* _WHAT IS NEEDED_: Reproduce each line of the entries that carries "doubtful".

═════ EXERCISE DATA

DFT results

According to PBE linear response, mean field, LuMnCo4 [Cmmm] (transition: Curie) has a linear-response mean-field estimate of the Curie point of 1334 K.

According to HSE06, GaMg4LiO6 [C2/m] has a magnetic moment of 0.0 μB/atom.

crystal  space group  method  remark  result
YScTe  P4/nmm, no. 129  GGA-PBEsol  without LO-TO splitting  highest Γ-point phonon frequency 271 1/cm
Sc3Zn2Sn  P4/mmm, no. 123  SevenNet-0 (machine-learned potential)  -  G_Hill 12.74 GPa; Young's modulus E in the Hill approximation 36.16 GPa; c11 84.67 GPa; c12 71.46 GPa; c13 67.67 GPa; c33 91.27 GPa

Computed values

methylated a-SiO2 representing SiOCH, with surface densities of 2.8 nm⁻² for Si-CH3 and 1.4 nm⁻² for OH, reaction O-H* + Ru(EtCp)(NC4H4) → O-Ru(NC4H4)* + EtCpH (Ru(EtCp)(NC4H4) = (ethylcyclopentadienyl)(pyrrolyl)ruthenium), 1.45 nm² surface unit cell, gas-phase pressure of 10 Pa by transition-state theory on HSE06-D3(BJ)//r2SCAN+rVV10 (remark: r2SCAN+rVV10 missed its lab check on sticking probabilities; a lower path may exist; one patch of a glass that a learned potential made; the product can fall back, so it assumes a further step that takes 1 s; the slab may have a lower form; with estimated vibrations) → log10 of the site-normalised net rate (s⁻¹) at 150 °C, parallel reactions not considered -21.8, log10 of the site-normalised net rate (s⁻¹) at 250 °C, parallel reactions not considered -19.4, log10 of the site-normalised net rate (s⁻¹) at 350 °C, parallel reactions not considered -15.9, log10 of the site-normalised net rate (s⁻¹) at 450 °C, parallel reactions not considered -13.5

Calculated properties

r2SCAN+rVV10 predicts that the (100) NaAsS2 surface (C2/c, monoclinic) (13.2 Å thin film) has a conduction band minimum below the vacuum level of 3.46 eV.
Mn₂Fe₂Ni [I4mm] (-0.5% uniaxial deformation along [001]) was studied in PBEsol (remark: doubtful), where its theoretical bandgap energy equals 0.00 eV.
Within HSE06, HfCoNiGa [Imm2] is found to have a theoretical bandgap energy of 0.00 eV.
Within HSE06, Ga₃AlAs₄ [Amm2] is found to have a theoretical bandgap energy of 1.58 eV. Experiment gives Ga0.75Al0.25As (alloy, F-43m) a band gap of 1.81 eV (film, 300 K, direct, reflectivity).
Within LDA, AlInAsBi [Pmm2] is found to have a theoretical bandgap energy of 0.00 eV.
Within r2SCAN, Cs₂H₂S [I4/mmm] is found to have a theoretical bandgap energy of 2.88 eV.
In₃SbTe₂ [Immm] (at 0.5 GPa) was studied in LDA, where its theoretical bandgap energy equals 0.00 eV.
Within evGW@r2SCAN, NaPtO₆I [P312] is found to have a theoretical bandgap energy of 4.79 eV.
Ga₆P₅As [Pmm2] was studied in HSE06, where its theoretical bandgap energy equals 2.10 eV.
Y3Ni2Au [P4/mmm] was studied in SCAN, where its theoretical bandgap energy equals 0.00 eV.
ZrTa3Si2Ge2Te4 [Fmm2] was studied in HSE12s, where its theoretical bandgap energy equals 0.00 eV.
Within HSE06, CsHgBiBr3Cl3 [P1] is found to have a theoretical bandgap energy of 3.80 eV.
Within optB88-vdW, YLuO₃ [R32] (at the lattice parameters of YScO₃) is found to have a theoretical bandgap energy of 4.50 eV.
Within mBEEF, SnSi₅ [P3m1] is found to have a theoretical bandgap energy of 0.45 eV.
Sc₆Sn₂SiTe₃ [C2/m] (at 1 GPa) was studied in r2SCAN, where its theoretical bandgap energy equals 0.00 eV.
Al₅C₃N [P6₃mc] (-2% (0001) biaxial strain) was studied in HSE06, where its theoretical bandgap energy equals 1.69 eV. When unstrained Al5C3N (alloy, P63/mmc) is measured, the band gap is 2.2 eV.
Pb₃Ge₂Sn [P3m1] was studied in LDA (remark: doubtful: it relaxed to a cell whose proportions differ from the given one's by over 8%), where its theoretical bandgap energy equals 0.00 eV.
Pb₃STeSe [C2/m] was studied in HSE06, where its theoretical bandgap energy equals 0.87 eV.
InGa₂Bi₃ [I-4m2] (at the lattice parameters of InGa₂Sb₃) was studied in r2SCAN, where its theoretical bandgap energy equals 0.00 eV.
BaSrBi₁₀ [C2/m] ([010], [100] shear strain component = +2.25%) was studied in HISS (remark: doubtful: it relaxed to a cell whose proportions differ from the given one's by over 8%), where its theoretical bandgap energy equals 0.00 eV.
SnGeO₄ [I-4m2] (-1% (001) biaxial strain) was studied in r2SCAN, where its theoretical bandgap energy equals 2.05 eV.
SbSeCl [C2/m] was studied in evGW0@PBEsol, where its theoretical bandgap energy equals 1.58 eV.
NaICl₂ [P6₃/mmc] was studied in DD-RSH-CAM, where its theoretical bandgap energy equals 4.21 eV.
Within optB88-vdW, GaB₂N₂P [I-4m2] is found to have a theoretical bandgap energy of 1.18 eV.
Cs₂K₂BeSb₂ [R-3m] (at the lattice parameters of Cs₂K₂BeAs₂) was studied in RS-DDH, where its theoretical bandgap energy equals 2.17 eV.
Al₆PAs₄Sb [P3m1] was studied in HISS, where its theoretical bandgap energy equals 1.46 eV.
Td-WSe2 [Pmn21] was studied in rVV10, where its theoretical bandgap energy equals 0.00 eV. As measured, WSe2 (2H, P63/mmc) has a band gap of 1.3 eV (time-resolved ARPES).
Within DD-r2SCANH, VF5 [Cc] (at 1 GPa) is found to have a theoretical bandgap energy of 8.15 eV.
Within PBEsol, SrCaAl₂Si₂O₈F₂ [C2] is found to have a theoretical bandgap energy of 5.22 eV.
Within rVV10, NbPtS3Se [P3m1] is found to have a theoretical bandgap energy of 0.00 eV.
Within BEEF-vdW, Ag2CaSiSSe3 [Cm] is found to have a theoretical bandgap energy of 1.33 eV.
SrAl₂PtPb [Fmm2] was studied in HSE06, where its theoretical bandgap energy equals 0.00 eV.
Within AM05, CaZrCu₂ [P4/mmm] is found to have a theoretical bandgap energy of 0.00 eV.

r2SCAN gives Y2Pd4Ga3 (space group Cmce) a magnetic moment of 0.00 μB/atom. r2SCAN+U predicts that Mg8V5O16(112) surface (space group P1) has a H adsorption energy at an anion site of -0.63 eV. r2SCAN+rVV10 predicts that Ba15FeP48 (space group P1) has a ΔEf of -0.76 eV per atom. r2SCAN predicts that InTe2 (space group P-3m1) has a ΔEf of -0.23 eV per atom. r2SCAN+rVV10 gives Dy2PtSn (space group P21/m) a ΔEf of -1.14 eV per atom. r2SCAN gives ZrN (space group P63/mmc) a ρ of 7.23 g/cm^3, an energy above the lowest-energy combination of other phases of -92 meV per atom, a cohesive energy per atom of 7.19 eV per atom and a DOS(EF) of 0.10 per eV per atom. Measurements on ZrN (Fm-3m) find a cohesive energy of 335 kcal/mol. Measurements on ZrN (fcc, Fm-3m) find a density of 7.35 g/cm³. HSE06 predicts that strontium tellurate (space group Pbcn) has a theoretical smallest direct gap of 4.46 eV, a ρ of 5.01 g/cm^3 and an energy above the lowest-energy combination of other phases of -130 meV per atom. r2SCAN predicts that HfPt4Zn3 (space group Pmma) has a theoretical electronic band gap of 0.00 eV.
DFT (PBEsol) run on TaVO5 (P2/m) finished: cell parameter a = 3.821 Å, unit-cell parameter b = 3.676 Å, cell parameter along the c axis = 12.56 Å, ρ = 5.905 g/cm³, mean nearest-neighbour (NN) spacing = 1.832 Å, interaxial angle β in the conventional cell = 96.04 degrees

══════════

* _EXERCISE RESULT_:
Mn₂Fe₂Ni [I4mm] (-0.5% uniaxial deformation along [001]) was studied in PBEsol (remark: doubtful), where its theoretical bandgap energy equals 0.00 eV.
Pb₃Ge₂Sn [P3m1] was studied in LDA (remark: doubtful: it relaxed to a cell whose proportions differ from the given one's by over 8%), where its theoretical bandgap energy equals 0.00 eV.
BaSrBi₁₀ [C2/m] ([010], [100] shear strain component = +2.25%) was studied in HISS (remark: doubtful: it relaxed to a cell whose proportions differ from the given one's by over 8%), where its theoretical bandgap energy equals 0.00 eV.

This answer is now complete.